* **TRY IT**
Set down exactly, from the records below, the line with "We ran r²SCAN+rVV10" through the line with "When ThTe2 (P-62m)", and nothing else.

Stored records:
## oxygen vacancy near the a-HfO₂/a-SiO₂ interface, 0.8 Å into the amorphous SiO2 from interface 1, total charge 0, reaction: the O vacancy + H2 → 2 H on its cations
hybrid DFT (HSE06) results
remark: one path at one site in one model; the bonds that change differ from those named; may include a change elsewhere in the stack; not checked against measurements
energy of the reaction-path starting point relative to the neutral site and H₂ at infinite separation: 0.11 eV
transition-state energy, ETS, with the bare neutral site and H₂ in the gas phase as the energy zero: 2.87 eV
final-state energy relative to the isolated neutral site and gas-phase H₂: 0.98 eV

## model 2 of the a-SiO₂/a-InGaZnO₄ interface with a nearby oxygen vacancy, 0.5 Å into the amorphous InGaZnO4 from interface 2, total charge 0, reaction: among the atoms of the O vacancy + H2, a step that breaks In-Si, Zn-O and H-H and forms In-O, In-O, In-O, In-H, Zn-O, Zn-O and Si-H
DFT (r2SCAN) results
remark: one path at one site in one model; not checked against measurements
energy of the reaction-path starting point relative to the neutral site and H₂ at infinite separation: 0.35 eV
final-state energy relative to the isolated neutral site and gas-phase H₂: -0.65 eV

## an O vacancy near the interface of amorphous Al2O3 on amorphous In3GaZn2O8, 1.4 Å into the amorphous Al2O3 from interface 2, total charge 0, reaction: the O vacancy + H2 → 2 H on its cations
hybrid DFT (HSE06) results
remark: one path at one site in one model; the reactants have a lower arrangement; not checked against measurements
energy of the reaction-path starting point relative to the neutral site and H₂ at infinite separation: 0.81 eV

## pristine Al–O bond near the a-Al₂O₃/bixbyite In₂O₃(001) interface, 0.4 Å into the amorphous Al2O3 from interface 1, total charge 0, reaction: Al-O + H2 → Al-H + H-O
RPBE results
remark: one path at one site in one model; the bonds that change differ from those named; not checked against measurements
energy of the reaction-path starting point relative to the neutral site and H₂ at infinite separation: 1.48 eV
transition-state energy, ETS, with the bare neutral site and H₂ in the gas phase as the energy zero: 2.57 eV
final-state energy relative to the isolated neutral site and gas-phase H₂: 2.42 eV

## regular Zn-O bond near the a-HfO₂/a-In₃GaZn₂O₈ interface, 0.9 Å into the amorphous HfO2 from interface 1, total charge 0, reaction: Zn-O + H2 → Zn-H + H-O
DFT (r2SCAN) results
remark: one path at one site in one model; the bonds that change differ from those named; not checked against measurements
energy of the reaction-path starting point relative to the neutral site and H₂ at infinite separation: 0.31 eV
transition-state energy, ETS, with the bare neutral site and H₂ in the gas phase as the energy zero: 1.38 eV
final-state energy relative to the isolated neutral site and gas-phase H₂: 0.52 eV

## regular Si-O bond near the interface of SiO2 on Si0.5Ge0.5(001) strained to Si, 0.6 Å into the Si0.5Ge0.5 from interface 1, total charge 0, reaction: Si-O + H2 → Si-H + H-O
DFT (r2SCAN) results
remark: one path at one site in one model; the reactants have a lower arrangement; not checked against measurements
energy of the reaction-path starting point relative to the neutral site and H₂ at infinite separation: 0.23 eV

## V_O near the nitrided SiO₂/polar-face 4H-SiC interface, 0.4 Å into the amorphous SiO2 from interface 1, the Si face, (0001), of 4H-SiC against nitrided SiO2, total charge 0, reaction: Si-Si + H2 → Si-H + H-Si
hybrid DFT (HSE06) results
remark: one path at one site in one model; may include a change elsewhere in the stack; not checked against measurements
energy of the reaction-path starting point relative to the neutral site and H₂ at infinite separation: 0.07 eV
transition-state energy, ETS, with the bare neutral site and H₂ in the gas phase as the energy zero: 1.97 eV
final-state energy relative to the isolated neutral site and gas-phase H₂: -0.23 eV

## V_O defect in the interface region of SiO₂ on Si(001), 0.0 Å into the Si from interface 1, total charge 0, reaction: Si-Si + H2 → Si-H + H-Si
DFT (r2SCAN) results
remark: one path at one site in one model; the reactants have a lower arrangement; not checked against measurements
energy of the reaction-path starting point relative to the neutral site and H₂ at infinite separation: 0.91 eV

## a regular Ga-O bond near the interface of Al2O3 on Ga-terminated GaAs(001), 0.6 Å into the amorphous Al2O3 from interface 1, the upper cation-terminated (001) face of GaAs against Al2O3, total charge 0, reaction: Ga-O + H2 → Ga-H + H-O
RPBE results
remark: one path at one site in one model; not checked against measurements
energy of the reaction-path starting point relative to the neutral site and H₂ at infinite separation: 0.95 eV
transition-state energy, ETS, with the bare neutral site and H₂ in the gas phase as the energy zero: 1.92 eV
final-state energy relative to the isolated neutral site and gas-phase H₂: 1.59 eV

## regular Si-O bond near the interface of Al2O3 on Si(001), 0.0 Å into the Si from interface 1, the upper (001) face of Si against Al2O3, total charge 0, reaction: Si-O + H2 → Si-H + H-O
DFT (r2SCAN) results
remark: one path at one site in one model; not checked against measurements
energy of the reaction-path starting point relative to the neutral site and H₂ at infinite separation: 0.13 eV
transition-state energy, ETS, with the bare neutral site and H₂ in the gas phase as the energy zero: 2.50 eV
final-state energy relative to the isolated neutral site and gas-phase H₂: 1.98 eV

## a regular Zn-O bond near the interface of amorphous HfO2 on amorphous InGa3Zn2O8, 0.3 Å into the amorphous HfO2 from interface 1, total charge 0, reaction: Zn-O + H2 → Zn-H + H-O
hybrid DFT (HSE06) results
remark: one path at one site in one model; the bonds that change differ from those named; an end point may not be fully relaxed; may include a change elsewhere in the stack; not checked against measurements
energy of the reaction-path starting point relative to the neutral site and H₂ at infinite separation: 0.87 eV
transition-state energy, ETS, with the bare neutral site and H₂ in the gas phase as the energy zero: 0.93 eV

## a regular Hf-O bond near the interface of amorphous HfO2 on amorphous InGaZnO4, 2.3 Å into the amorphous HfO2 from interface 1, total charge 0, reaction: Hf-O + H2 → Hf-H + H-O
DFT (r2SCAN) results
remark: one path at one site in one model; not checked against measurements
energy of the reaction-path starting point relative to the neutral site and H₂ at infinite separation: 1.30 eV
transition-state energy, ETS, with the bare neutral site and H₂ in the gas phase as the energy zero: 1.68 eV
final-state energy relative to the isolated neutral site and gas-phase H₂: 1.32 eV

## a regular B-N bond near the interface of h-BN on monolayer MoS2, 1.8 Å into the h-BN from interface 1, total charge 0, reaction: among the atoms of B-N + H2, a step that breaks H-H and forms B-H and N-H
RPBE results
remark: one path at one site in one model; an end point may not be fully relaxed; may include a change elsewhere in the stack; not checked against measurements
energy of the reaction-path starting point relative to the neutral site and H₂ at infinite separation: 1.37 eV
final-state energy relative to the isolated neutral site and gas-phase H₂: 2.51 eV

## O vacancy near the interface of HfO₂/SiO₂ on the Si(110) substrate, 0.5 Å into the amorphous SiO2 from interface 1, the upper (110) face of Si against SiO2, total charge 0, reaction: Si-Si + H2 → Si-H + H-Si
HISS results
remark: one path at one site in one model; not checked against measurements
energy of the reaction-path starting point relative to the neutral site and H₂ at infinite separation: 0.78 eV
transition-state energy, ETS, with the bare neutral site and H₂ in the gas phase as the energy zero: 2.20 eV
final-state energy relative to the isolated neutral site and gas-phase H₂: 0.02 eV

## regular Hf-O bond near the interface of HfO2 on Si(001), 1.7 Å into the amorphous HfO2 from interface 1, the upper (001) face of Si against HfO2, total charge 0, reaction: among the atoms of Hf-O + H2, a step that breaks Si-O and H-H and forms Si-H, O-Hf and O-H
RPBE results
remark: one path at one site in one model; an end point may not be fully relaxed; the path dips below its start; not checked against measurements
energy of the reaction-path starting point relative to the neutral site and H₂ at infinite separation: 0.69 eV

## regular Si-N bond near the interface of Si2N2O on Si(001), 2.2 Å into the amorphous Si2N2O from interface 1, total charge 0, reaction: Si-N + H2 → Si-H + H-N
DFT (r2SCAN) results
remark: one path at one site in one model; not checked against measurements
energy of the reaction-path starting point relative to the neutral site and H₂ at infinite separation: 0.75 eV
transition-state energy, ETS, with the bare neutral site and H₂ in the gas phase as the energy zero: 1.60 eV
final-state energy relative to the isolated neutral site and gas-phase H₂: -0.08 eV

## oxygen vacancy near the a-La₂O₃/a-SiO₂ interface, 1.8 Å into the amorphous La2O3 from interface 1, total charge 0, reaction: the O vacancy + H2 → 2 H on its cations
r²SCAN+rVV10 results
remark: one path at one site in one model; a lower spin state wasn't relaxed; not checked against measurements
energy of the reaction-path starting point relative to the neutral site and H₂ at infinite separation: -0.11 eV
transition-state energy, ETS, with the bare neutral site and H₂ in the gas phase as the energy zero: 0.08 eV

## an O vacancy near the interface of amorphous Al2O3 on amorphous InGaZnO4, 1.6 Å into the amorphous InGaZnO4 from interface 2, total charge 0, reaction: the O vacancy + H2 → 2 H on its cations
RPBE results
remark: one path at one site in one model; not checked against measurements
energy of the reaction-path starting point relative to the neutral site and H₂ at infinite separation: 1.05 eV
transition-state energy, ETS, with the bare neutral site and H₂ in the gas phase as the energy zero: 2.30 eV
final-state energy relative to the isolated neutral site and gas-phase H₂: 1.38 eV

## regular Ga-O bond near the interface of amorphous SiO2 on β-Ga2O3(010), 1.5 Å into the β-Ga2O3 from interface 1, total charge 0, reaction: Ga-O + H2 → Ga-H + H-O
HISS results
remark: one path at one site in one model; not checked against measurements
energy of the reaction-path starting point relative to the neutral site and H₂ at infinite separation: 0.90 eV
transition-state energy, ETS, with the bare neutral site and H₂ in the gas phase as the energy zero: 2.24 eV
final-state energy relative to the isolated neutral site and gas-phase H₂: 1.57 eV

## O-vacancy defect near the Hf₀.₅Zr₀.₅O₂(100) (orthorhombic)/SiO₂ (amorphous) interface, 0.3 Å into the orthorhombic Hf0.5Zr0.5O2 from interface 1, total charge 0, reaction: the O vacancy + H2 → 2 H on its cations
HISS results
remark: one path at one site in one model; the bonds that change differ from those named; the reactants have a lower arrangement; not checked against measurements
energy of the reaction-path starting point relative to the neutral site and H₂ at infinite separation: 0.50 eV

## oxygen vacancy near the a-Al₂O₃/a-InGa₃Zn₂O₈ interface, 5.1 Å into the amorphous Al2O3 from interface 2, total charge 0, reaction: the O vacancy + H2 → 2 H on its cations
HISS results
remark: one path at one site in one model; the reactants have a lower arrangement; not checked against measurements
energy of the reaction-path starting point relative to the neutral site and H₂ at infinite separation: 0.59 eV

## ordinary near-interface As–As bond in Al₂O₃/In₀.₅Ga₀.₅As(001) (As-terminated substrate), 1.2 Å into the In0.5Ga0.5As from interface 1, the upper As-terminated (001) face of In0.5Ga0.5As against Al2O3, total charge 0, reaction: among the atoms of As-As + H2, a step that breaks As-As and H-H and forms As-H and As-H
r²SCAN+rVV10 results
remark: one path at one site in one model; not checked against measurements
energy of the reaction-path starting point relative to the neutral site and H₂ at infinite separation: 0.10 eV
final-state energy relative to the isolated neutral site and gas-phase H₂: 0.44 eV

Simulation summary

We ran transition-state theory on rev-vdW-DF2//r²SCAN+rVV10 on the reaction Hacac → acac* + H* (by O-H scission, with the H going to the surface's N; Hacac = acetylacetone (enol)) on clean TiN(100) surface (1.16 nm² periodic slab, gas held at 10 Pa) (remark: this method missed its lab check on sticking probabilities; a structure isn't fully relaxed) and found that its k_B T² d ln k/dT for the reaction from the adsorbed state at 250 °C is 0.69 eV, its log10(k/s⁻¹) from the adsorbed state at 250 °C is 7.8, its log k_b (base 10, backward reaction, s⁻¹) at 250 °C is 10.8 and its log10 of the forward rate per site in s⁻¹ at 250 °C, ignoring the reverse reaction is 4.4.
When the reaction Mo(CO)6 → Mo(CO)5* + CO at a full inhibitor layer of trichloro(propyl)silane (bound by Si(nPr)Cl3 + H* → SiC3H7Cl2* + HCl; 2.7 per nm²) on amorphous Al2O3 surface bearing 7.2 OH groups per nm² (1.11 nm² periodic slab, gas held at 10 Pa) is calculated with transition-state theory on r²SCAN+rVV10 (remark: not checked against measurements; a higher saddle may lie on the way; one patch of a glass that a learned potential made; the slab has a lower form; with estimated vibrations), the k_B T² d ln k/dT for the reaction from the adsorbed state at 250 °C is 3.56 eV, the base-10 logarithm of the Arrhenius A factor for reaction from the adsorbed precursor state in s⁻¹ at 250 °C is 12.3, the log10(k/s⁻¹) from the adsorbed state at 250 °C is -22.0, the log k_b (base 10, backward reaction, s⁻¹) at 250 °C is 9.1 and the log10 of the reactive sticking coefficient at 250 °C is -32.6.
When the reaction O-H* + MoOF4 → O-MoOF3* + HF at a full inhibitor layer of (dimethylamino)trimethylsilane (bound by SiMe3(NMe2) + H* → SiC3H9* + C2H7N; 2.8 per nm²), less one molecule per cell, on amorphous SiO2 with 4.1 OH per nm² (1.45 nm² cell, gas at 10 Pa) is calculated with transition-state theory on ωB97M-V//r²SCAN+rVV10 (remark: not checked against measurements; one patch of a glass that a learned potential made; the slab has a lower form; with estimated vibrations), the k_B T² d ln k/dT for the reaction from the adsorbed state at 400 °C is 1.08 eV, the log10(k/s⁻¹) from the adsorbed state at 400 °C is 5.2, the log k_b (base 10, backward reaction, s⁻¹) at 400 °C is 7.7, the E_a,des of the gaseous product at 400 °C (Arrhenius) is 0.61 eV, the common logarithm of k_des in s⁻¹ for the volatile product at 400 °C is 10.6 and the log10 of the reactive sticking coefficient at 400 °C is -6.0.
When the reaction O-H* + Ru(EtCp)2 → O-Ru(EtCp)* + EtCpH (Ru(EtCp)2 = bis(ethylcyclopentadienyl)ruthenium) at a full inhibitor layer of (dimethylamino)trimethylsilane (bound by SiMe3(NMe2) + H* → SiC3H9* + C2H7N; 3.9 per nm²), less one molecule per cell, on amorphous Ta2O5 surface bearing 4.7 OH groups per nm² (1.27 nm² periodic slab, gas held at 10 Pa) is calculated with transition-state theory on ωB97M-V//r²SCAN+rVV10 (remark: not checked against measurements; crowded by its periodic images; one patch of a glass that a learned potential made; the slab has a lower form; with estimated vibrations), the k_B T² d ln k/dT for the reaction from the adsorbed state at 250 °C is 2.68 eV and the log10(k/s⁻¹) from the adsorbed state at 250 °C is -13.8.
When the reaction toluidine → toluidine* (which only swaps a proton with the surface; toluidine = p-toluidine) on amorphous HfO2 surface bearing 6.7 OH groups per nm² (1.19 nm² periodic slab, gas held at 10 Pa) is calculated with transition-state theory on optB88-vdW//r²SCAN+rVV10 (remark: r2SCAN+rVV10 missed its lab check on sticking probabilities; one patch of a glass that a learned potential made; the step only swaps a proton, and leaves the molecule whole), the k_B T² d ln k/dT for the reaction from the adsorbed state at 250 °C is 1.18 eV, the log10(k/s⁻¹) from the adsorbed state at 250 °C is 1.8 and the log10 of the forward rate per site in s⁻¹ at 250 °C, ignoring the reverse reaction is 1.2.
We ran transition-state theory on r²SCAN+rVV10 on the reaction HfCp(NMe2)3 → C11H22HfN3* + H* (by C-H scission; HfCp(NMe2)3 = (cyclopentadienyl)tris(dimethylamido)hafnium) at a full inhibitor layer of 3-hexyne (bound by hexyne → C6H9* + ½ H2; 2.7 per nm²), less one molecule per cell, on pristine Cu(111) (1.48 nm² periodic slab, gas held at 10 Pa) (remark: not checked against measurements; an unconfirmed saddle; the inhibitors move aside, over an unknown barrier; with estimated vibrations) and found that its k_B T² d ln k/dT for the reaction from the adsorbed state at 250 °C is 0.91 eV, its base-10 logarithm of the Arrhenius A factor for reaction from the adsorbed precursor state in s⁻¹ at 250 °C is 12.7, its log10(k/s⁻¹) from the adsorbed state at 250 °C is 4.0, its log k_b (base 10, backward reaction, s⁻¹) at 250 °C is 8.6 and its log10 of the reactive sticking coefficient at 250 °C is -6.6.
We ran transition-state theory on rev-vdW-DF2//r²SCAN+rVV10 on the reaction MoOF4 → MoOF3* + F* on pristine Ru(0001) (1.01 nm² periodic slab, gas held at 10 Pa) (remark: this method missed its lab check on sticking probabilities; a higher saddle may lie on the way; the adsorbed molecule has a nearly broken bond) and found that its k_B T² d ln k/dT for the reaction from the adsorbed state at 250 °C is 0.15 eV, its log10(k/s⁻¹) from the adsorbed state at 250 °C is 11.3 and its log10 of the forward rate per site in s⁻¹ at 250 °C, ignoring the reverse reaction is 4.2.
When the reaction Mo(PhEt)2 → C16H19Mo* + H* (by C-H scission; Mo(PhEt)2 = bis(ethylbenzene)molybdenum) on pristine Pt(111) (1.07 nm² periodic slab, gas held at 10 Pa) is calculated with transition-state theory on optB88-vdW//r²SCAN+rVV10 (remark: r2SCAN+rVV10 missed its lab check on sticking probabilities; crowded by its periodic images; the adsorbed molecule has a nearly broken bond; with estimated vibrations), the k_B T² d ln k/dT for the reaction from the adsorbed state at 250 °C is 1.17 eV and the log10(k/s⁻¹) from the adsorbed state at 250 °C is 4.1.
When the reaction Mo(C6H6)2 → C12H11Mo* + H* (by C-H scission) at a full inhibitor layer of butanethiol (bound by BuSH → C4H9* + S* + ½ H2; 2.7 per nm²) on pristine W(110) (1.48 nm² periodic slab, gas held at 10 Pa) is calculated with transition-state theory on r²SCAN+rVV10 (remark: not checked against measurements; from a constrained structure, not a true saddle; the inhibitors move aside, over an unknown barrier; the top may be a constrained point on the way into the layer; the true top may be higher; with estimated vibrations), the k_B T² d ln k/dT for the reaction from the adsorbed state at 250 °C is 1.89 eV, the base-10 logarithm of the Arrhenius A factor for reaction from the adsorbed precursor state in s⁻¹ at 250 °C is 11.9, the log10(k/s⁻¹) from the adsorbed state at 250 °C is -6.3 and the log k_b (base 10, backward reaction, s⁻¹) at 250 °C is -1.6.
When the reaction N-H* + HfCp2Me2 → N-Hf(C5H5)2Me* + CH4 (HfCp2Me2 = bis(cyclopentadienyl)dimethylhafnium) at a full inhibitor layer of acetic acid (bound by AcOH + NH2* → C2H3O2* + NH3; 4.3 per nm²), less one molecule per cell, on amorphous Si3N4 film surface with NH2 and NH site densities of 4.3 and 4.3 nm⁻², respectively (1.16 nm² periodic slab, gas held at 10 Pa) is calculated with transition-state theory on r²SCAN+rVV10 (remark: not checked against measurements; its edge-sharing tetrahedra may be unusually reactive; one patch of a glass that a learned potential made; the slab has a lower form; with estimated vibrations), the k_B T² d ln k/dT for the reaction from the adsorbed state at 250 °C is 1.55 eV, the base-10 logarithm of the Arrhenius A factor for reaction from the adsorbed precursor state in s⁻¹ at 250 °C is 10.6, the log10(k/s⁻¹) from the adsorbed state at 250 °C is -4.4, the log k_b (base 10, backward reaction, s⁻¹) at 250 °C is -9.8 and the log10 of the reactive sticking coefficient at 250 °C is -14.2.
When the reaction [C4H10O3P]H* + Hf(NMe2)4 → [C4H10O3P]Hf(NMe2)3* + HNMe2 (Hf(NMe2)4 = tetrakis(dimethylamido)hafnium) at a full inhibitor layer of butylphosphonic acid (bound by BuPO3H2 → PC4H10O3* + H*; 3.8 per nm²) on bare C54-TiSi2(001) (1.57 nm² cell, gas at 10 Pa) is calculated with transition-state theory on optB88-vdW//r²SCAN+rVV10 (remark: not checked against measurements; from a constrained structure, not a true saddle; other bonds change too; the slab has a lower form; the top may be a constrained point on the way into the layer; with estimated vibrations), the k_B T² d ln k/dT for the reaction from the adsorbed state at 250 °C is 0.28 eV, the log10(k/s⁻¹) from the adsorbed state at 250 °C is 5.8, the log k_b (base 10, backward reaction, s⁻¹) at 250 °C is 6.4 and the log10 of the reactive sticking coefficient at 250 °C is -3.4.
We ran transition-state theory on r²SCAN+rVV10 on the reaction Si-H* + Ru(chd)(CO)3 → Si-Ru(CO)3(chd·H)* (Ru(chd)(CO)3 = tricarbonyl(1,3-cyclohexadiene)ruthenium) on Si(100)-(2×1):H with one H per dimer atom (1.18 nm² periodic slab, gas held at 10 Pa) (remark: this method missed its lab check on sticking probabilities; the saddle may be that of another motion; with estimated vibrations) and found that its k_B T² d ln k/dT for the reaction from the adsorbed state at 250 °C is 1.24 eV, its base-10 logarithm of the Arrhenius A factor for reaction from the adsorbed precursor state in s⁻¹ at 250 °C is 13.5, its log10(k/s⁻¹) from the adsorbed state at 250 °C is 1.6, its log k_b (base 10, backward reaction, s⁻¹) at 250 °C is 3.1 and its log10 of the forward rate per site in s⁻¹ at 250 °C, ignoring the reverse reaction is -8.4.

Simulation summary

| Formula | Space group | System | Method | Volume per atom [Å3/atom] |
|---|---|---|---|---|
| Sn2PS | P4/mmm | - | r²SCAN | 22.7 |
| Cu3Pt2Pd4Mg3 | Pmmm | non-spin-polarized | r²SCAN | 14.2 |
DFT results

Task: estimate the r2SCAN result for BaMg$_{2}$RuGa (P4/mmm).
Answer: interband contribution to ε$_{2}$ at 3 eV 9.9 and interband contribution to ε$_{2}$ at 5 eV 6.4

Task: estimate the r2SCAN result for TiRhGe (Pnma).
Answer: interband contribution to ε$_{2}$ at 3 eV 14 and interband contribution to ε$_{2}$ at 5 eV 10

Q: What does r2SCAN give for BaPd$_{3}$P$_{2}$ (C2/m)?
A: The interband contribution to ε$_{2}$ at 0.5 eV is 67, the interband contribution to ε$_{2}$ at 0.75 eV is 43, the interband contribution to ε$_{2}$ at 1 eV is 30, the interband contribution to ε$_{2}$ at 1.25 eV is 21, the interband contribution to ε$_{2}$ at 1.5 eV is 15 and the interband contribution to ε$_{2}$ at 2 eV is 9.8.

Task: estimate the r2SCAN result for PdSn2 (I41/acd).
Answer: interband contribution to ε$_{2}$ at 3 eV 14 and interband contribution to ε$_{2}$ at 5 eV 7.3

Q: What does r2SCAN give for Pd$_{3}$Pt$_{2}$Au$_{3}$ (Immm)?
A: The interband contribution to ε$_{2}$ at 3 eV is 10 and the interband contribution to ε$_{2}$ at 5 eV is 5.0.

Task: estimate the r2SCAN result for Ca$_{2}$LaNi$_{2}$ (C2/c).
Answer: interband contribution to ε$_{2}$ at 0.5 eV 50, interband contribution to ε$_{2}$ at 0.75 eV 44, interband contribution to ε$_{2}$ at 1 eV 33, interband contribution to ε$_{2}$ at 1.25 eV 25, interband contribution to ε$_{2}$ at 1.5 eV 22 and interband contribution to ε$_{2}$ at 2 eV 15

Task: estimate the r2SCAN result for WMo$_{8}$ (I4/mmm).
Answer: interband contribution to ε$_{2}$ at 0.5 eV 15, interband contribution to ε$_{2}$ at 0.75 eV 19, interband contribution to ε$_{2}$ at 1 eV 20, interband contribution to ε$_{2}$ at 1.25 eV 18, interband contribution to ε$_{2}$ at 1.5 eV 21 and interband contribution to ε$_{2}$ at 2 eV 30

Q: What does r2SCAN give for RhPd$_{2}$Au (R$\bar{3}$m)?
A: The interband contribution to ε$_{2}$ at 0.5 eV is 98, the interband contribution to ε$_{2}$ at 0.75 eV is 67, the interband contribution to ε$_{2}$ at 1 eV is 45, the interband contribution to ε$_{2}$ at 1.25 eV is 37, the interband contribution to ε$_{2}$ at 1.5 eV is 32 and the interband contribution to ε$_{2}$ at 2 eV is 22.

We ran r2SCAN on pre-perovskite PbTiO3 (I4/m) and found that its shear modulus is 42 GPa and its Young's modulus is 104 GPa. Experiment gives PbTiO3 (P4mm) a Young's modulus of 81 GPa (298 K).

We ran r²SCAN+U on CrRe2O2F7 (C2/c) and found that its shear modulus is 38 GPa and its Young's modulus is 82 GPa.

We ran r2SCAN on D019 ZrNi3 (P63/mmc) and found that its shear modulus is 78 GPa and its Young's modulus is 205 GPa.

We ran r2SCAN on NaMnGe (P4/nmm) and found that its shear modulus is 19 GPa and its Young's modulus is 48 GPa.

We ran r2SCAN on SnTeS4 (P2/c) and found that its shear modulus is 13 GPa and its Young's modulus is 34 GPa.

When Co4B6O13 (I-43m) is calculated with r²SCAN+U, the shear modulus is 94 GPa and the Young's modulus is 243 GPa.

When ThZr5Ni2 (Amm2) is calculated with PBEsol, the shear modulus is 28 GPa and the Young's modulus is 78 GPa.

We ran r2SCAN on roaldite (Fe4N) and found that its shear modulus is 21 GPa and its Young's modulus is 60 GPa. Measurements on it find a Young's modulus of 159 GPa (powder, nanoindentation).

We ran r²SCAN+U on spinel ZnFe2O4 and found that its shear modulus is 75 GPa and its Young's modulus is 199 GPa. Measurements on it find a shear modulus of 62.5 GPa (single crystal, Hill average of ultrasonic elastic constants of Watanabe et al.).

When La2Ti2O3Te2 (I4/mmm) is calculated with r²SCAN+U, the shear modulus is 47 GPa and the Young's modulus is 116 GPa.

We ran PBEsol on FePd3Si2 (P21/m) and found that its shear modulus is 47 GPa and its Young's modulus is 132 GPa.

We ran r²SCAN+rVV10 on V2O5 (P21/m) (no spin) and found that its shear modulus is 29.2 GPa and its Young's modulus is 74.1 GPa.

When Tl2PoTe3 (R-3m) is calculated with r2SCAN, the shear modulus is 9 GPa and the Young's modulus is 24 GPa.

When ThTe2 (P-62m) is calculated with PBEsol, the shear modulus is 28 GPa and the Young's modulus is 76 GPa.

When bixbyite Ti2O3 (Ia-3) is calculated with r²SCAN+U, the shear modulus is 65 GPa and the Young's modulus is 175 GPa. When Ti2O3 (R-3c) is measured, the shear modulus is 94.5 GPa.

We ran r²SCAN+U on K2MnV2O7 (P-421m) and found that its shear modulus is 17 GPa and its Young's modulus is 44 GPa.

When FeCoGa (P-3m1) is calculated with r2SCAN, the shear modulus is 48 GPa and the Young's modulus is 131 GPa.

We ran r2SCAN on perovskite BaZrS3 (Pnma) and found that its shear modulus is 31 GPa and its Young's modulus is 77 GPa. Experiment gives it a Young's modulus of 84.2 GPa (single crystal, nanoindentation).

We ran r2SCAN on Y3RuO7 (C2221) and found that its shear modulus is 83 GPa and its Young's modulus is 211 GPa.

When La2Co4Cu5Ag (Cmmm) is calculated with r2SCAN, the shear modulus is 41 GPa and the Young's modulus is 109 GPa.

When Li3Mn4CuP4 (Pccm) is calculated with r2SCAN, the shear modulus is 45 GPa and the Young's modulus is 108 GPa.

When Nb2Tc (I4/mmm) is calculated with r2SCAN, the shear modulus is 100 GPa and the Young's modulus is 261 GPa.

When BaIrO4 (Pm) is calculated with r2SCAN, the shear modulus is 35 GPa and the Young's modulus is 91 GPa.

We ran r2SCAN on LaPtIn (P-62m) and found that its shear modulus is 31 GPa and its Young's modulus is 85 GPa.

* **ANSWER SPACE**
We ran r²SCAN+rVV10 on V2O5 (P21/m) (no spin) and found that its shear modulus is 29.2 GPa and its Young's modulus is 74.1 GPa.

When Tl2PoTe3 (R-3m) is calculated with r2SCAN, the shear modulus is 9 GPa and the Young's modulus is 24 GPa.

When ThTe2 (P-62m) is calculated with PBEsol, the shear modulus is 28 GPa and the Young's modulus is 76 GPa.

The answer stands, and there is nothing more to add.